Bicalky Fan Co. v. Mosier & Summers, Inc.

Per Curiam:

The rule is well settled that a stay of proceedings in an action will not be granted upon the ground that a prior action is pending between the same parties in reference to the same subject-matter, where it appears that, whatever be the result of the prior action, a trial of the second action will be necessary. If only a portion of the questions involved in the second cause of action will be settled in the first action, a stay will not be granted. (Clark v. Vilas Nat. Bank, 22 App. Div. 605; Dolbeer v. Stout, 139 N. Y. 486.)

The matter relating to the infringement is set up as a partial defense. Even though the infringement is established in the suit pending in the Federal court, it will not be decisive of this action. Under such circumstances a stay should not be granted. What bearing the question of infringement may have and to what extent the question may be tried in this action, can better be determined when all the facts are before the court.

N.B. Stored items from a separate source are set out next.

First-principles data

formula	system	method	remark	result
Pca2₁ HfO2 with 50% Zr on the cation sites	stress-free, one quasi-random Hf16Zr16O64 cell, uniform polarization reversal with oxygen crossing the cation planes, through Pbcm	DFT (PBEsol)	not checked against measurements	barrier height for polarization switching 152.3 meV per formula unit; ΔE between final and initial polarization states, E_final − E_initial, with dopants kept on their original sites 0.0 meV per formula unit; P_s = ΔP/2 along the c axis 66.9 μC/cm2
polar orthorhombic (Pca21) Hf0.5Zr0.5O2 with Y on 3.12% of the cation sites, Sc on 3.12% of the cation sites and compensating vacancies on 1.56% of the O sites	stress-free, one quasi-random Hf15Zr15YScO63 cell, uniform polarization reversal through the tetragonal structure	HSE06 on r2SCAN+rVV10 geometries	not checked against measurements	barrier height for polarization switching 45.8 meV per formula unit
Pca2₁ Hf0.5Zr0.5O2 with 9.38% Ti on the cation sites	stress-free, one quasi-random Zr15Hf14Ti3O64 cell, uniform polarization reversal with oxygen crossing the cation planes, through Pbcm	DFT-LDA	not checked against measurements	barrier height for polarization switching 127.0 meV per formula unit; ΔE between final and initial polarization states, E_final − E_initial, with dopants kept on their original sites 0.8 meV per formula unit; P_s = ΔP/2 along the c axis 68.1 μC/cm2
wurtzite-type AlN with zinc substituted on 25% and titanium on 25% of the cation sites	stress-free, one quasi-random Al24Zn12Ti12N48 cell, uniform polarization reversal through the layered hexagonal structure	DFT (PBEsol)	not checked against measurements	barrier height for polarization switching 89.3 meV per formula unit; ΔE between final and initial polarization states, E_final − E_initial, with dopants kept on their original sites 6.0 meV per formula unit; P_s = ΔP/2 along the c axis 124.3 μC/cm2
lutetium-doped wurtzite GaN (8.33% of cation sites)	(0001) film at +2% biaxial strain, one quasi-random Ga44Lu4N48 cell, uniform polarization reversal through the layered hexagonal structure	HSE06 on r2SCAN+rVV10 geometries	not checked against measurements	barrier height for polarization switching 427.8 meV per formula unit
scandium-doped wurtzite AlN (33.3% of cation sites)	(0001) film at 0% biaxial strain, one quasi-random Al32Sc16N48 cell, uniform polarization reversal through the layered hexagonal structure	DFT-LDA	not checked against measurements	barrier height for polarization switching 176.7 meV per formula unit; ΔE between final and initial polarization states, E_final − E_initial, with dopants kept on their original sites 1.3 meV per formula unit
wurtzite AlN with Lu on 8.33% of the cation sites	(0001) film at +3% biaxial strain, one quasi-random Al44Lu4N48 cell, lowest unconstrained path found for polarization reversal in 48 formula units	HSE06 on r2SCAN+rVV10 geometries	not checked against measurements	barrier height for polarization switching 63.4 meV per formula unit
wurtzite ZnO with In on 4.17% of the cation sites and compensating vacancies on 2.08% of the cation sites	stress-free, one quasi-random Zn45In2O48 cell, uniform polarization reversal through the layered hexagonal structure	HSE06 on r2SCAN+rVV10 geometries	not checked against measurements	barrier height for polarization switching 105.6 meV per formula unit
polar orthorhombic (Pca21) HfO2 with Se on 6.25% of the anion sites	stress-free, Hf32O60Se4 cell, lowest unconstrained path found for polarization reversal in 32 formula units	DFT (PBEsol)	not checked against measurements; the path passes a structure below both polar states	barrier height for polarization switching 5.4 meV per formula unit
polar orthorhombic HfO2 with both Si substitution (6.25% of cation sites) and uncompensated O-site vacancies (1.56% of O sites)	stress-free, one quasi-random Hf30Si2O63 cell, uniform polarization reversal through the tetragonal structure	DFT-LDA	not checked against measurements; the tetragonal structure is distorted	barrier height for polarization switching 60.3 meV per formula unit; ΔE between final and initial polarization states, E_final − E_initial, with dopants kept on their original sites 30.5 meV per formula unit; P_s = ΔP/2 along the c axis 48.9 μC/cm2
Pca2₁ HfO2 with 6.25% Ti on the cation sites	(001) film at -3% biaxial strain, one quasi-random Hf30Ti2O64 cell, uniform polarization reversal through the tetragonal structure	r2SCAN+rVV10	not checked against measurements; the tetragonal structure is no minimum here, so the path may pass by others	barrier height for polarization switching 99.2 meV per formula unit; ΔE between final and initial polarization states, E_final − E_initial, with dopants kept on their original sites 2.1 meV per formula unit; P_s = ΔP/2 along the c axis 65.2 μC/cm2
gadolinium-doped wurtzite Al0.83Sc0.17N (2.08% of cation sites)	stress-free, one quasi-random Al39Sc8GdN48 cell, uniform polarization reversal through the layered hexagonal structure	r2SCAN+rVV10	not checked against measurements	barrier height for polarization switching 157.1 meV per formula unit; ΔE between final and initial polarization states, E_final − E_initial, with dopants kept on their original sites 1.7 meV per formula unit
polar orthorhombic (Pca21) Hf0.5Zr0.5O2 with Gd on 6.25% of the cation sites and compensating vacancies on 1.56% of the O sites	stress-free, one quasi-random Hf15Zr15Gd2O63 cell, lowest unconstrained path found for polarization reversal in 32 formula units	DFT-LDA	not checked against measurements	barrier height for polarization switching 36.2 meV per formula unit
polar o-ZrO2 co-doped on the cation sublattice with In (12.5%) and Ta (12.5%)	stress-free, one quasi-random Zr24In4Ta4O64 cell, uniform polarization reversal through the tetragonal structure	HSE06 on r2SCAN+rVV10 geometries	not checked against measurements	barrier height for polarization switching 47.6 meV per formula unit
lutetium-doped wurtzite GaN (50% of cation sites)	stress-free, one quasi-random Ga24Lu24N48 cell, lowest unconstrained path found for polarization reversal in 48 formula units	r2SCAN meta-GGA	not checked against measurements	barrier height for polarization switching 55.0 meV per formula unit
HfO2:Al (Pca2₁, 6.25% cation-site substitution, 1.56% of O sites vacant for charge balance)	stress-free, one quasi-random Hf30Al2O63 cell, uniform polarization reversal with oxygen crossing the cation planes, through Pbcm	DFT-LDA	not checked against measurements	barrier height for polarization switching 147.7 meV per formula unit; ΔE between final and initial polarization states, E_final − E_initial, with dopants kept on their original sites 12.6 meV per formula unit; P_s = ΔP/2 along the c axis 70.7 μC/cm2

{"compound": "NiClI", "system": "two-dimensional crystal", "method": "DFT-PBEsol", "remark": "doubtful", "work function [eV]": 5.85}
{"compound": "GdAu2Al", "space_group": "Pnma", "method": "PBE+U", "total magnetic moment per atom [Bohr magnetons per atom]": 0.00}
{"compound": "Fe₂Co₄SbSi", "space_group": "R-3m", "method": "MACE-MPA-0 (machine-learned potential)", "min. optical phonon freq. at Γ (imag. as negative) [cm^-1]": 98.42}
{"compound": "h-BN-type MgO", "method": "SCAN", "calculated band gap [eV]": 3.91, "expt.": "MgO (rock salt, Fm-3m): band gap = 7.83 eV"}
{"compound": "TiGeO₄", "space_group": "F-43m", "system": "at 3 GPa", "method": "DFT-PBEsol", "calculated direct gap Eg,dir [eV]": 4.594}
{"compound": "Al5PAs4", "space_group": "R3m", "system": "on the lattice of Ga5PAs4", "method": "r2SCAN+D3(BJ)", "directionally averaged hole effective mass (harmonic mean) [m_e]": 0.309}
{"compound": "HfSe2", "space_group": "Pa-3", "method": "PBE+D3(BJ)", "remark": "doubtful", "Young's modulus (Voigt–Reuss–Hill average) [GPa]": 87.09}
{"compound": "Li₁₆Ta₂N₈O", "space_group": "R-3", "method": "HSE06@PBE", "calculated direct gap Eg,dir [eV]": 4.589}
{"compound": "YAl₂Cu₃O₆", "space_group": "C2/m", "method": "PBE+U", "remark": "doubtful", "directionally averaged hole effective mass (harmonic mean) [m_e]": 2.118}
{"compound": "Ga₃AlN₃P", "space_group": "P3m1", "method": "DFT-PBE", "ΔEf [eV/atom]": -0.37}
{"compound": "InGaAl₂O₆", "space_group": "R3", "method": "HSE06@PBE", "calculated direct gap Eg,dir [eV]": 4.793}
{"compound": "SiO₂", "space_group": "C2/c", "system": "+1.6% biaxial strain in the (010) plane, other dimensions held", "method": "MACE-MPA-0 (machine-learned potential)", "energy relative to the unstrained structure [meV per atom]": 2.456, "half-trace of the in-plane stress tensor (compression negative) [GPa]": 1.516}
{"compound": "CdZnS₂", "space_group": "P3m1", "system": "P3m1 order with 12% unlike pairs", "method": "DFT-r2SCAN", "ΔEf [eV/atom]": -0.85}
{"compound": "InGaP₂", "space_group": "P3m1", "system": "+4.5% biaxial strain in the (0001) plane, other dimensions held", "method": "DFT-PBE", "remark": "without LO-TO splitting", "ω_max(Γ) [cm^-1]": 327, "expt.": "unstrained InGaP2 (alloy, F-43m): highest zone-centre phonon = 372 cm⁻¹ (infrared transmission)"}
{"compound": "BN", "space_group": "P-6m2", "system": "started as P-6m2", "method": "LDA (VWN)", "calculated direct gap Eg,dir [eV]": 4.269, "expt.": "BN (hexagonal (h-BN), P63/mmc): smallest direct gap = 6.4 eV (film, 300 K, photocurrent spectroscopy)"}
{"compound": "rock-salt InN", "system": "on the lattice of ZrN", "method": "BLYP", "vL (polycrystal) [km s⁻¹]": 6.342, "transverse sound velocity vt of the polycrystalline aggregate [km s⁻¹]": 3.582, "elastic-constant Debye temperature TD [K]": 509.6, "expt.": "unstrained InN (P63mc): Debye temperature = 660 K (298 K)"}
{"compound": "OsTcO6", "space_group": "P4/mmm", "method": "DFT (LDA)", "electronic density of states near the Fermi level (within about 0.2 eV) [states/eV per atom]": 0.287}
{"compound": "Y₂GeMoS₈", "space_group": "I-4m2", "method": "PET-OMat-S (machine-learned potential)", "min. optical phonon freq. at Γ (imag. as negative) [cm^-1]": -47.63}
{"compound": "Ru4SbP", "space_group": "P4mm", "method": "PET-OMat-S (machine-learned potential)", "ΔEf [eV/atom]": 0.02}
{"compound": "PbGe", "space_group": "F-43m", "method": "MACE-MPA-0 (machine-learned potential)", "remark": "without LO-TO splitting", "ω_max(Γ) [cm^-1]": 151}
{"compound": "TaNbRu2", "space_group": "P4/mmm", "system": "-2.4% biaxial strain in the (001) plane", "method": "PET-OMat-S (machine-learned potential)", "min. optical phonon freq. at Γ (imag. as negative) [cm^-1]": 101.9}
{"compound": "WMo", "space_group": "Cmmm", "system": "+1.5% uniaxial strain along [001], other dimensions held", "method": "EAM (force field)", "min. optical phonon freq. at Γ (imag. as negative) [cm^-1]": 143.1}
{"compound": "Cd₂SSe", "system": "two-dimensional crystal", "method": "MACE-MPA-0 (machine-learned potential)", "average two-dimensional elastic modulus E2D [N/m]": 50.92}
{"compound": "NdRh2As2", "space_group": "P4/nmm", "method": "MACE-MPA-0 (machine-learned potential)", "mean atomic volume [Å3/atom]": 18.5}
{"compound": "WTaSe3Te", "space_group": "P3m1", "method": "r2SCAN+rVV10", "mean atomic volume [Å3/atom]": 22.8}
{"compound": "Mn₂SbPSe₆", "system": "two-dimensional crystal", "method": "revPBE", "total magnetic moment per atom [Bohr magnetons per atom]": 0.80}
{"compound": "Ga₂Al₂N₃As", "space_group": "P3m1", "method": "PET-OMat-S (machine-learned potential)", "mean atomic volume [Å3/atom]": 13.5}
{"compound": "L12 Pt3Fe", "space_group": "Pm-3m", "method": "SevenNet-0 (machine-learned potential)", "remark": "not the ground state", "bulk modulus K [GPa]": 262}
{"compound": "InAlP₂", "space_group": "P-4m2", "method": "PET-OMat-S (machine-learned potential)", "mean atomic volume [Å3/atom]": 23.4}
{"compound": "cubic perovskite KCrF₃", "method": "DFT-r2SCAN", "largest atomic spin magnetic moment [μ_B]": 3.811, "expt.": "KCrF3 (monoclinic perovskite (I112/m), C2/m): ordered moment = 3.34 μB (for Cr, 10 K, neutron powder diffraction)"}
{"compound": "WNi", "space_group": "P4/mmm", "system": "-3.6% biaxial strain in the (001) plane, other dimensions held", "method": "PET-OMat-S (machine-learned potential)", "min. optical phonon freq. at Γ (imag. as negative) [cm^-1]": 186.9}
{"compound": "Be₂ZnH₆", "space_group": "C222", "method": "DFT-r2SCAN", "electron effective mass [m_e]": 0.55}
When a neutral H vacancy (site 3 of 4) in H8CdCuO4Cl4 (P-1) (36-atom cell, from the pure elements) is calculated with MACE-MPA-0 (machine-learned potential), the ΔE$_{f}$ is 2.4 eV.
We ran SevenNet-0 (machine-learned potential) on neutral O$_{\mathrm{i}}$ in In$_{2}$MgSe$_{4}$ (No. 111) (28-site supercell, all Δμ = 0 relative to the elemental phases) and found that its ΔE$_{f}$ is -0.6 eV.
When neutral Te$_{\mathrm{Cu}}$ in Co$_{2}$CuTe$_{4}$ (No. 141) (28-site supercell, all Δμ = 0 relative to the elemental phases) is calculated with r2SCAN+rVV10, the ΔE$_{f}$ is 2.9 eV.
We ran PET-MAD-S 1.6 (machine-learned potential) on neutral Hf$_{\mathrm{Ta}}$ in TaZr$_{2}$HfN$_{4}$ (No. 187) (32-site supercell, all Δμ = 0 relative to the elemental phases) and found that its ΔE$_{f}$ is -1.3 eV.
We ran HSE06 on neutral V$_{\mathrm{C}}$ (next to 3 Mo and 3 Nb) in Mo$_{2}$NbTaC$_{2}$ (No. 156) (24-site supercell, all Δμ = 0 relative to the elemental phases) (remark: doubtful: it includes the strain energy of another functional's geometry) and found that its ΔE$_{f}$ is 2.7 eV.
We ran PET-OMAD-S (machine-learned potential) on neutral Se$_{\mathrm{i}}$ in W$_{3}$TaSSe$_{7}$ (No. 6) (24-site supercell, all Δμ = 0 relative to the elemental phases) (remark: doubtful: it includes the strain energy of another functional's geometry) and found that its ΔE$_{f}$ is 2.4 eV.
When a neutral Co vacancy in NbCoAl5 (P4/mmm) (28-atom cell, from the pure elements) is calculated with HSE06 (remark: doubtful: it includes the strain energy of another functional's geometry), the ΔE$_{f}$ is 1.6 eV.
When neutral Sn$_{\mathrm{Pd}}$ (12-fold site) in SnPd$_{5}$Ge (No. 123) (28-site supercell, all Δμ = 0 relative to the elemental phases) is calculated with r²SCAN, the ΔE$_{f}$ is 1.7 eV.
When a neutral Ag vacancy (site 3 of 3) in PtAg5 (P4/mmm) (24-atom cell, Pt-rich) is calculated with r2SCAN+D3(BJ)-ATM, the ΔE$_{f}$ is 1.2 eV.
When neutral H$_{\mathrm{i}}$ in Co$_{5}$Se$_{8}$ (No. 119) (26-atom supercell, Se-rich conditions) is calculated with LDA (remark: doubtful: it includes the strain energy of another functional's geometry), the ΔE$_{f}$ is -0.2 eV.
When neutral Sn$_{\mathrm{Hf}}$ (6-fold site) in SnHf$_{3}$N$_{2}$ (No. 194) (36-site supercell, all Δμ = 0 relative to the elemental phases) is calculated with PBEsol, the ΔE$_{f}$ is 6.7 eV.
We ran PBEsol on the neutral N<sub>i</sub> defect in In<sub>4</sub>GaAlN<sub>6</sub> (P3, #143) (36-atom supercell, referenced to the pure elements) and found that its ΔE$_{f}$ is 3.1 eV.
When neutral V$_{\mathrm{Ga}}$ (site 2 of 4) in Ga$_{4}$In$_{2}$P$_{5}$Sb (No. 8) (36-site supercell, all Δμ = 0 relative to the elemental phases) is calculated with r²SCAN (remark: doubtful: it includes the strain energy of another functional's geometry), the ΔE$_{f}$ is 4.5 eV.
We ran PBEsol on neutral P$_{\mathrm{Ga}}$ in Al$_{4}$Ga$_{3}$P$_{7}$ (No. 146) (28-site supercell, all Δμ = 0 relative to the elemental phases) and found that its ΔE$_{f}$ is 2.6 eV.
When neutral V$_{\mathrm{C}}$ (next to 6 Hf) in TiHf$_{3}$C$_{2}$N$_{2}$ (No. 123) (32-site supercell, all Δμ = 0 relative to the elemental phases) is calculated with PET-OMat-S (machine-learned potential), the ΔE$_{f}$ is 2.1 eV.
We ran r2SCAN+SOC on neutral V$_{\mathrm{Nb}}$ (site 2 of 3) in Nb$_{10}$Si$_{7}$ (No. 162) (34-atom supercell, Nb-rich conditions) and found that its ΔE$_{f}$ is 2.4 eV.
We ran MACE-MPA-0 (machine-learned potential) on a neutral Pd-on-Ir antisite in Y3Ir2Pd (Cmmm) (24-atom cell, from the pure elements) and found that its ΔE$_{f}$ is -0.3 eV.
When neutral V$_{\mathrm{Al}}$ in AlInCu$_{2}$S$_{2}$Se$_{2}$ (No. 5) (32-site supercell, all Δμ = 0 relative to the elemental phases) is calculated with r²SCAN, the ΔE$_{f}$ is 3.8 eV.
We ran PET-MAD-S 1.6 (machine-learned potential) on neutral V$_{\mathrm{Se}}$ (site 3 of 6) in TiZrSe$_{3}$Te (No. 6) (24-site supercell, all Δμ = 0 relative to the elemental phases) (remark: doubtful: it includes the strain energy of another functional's geometry) and found that its ΔE$_{f}$ is 3.1 eV.
When a neutral Pd vacancy (next to 9 Au and 3 Pd) in Pd3Au4 (Immm) (35-atom cell, Au-rich) is calculated with PBEsol, the ΔE$_{f}$ is 0.8 eV.
When neutral Ge$_{\mathrm{Ca}}$ in Ca$_{6}$GeO$_{8}$ (No. 225) (30-site supercell, all Δμ = 0 relative to the elemental phases) is calculated with r2SCAN+D3(BJ)-ATM, the ΔE$_{f}$ is 5.1 eV.
We ran PBEsol on a neutral Fe-on-Ti antisite in Ti2FeRh5B2 (P4/mbm) (40-atom cell, from the pure elements) and found that its ΔE$_{f}$ is 2.2 eV.
We ran PBEsol on a neutral As-on-Sb antisite (site 3 of 5) in In2Al6As3Sb5 (R3m) (48-atom cell, from the pure elements) and found that its ΔE$_{f}$ is -0.5 eV.
We ran HSE06 on neutral V$_{\mathrm{As}}$ (site 2 of 2) in Hf$_{2}$YCa$_{3}$As$_{6}$ (No. 12) (36-site supercell, all Δμ = 0 relative to the elemental phases) (remark: doubtful: it includes the strain energy of another functional's geometry) and found that its ΔE$_{f}$ is 1.4 eV.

In Pratt v. Paris Gas Light & Coke Co. (168 U. S. 255) it was held as stated in the head note that When a State court has jurisdiction both of the parties and the subject-matter as set forth in the declaration, it cannot be ousted of such jurisdiction by the fact that, incidentally to his defense, the defend*374ant claims the invalidity of a certain patent.” (See, also, Wise v. Tube Bending Machine Co., 194 N. Y. 272, 278; Pratt v. Hawes, 118 Wis. 603; David v. Park, 103 Mass. 501.)

The order should be reversed, with ten dollars costs and disbursements, and the application for a stay denied, with ten dollars costs.

All concurred.

Order reversed, with ten dollars costs and disbursements, and motion denied, with ten dollars costs.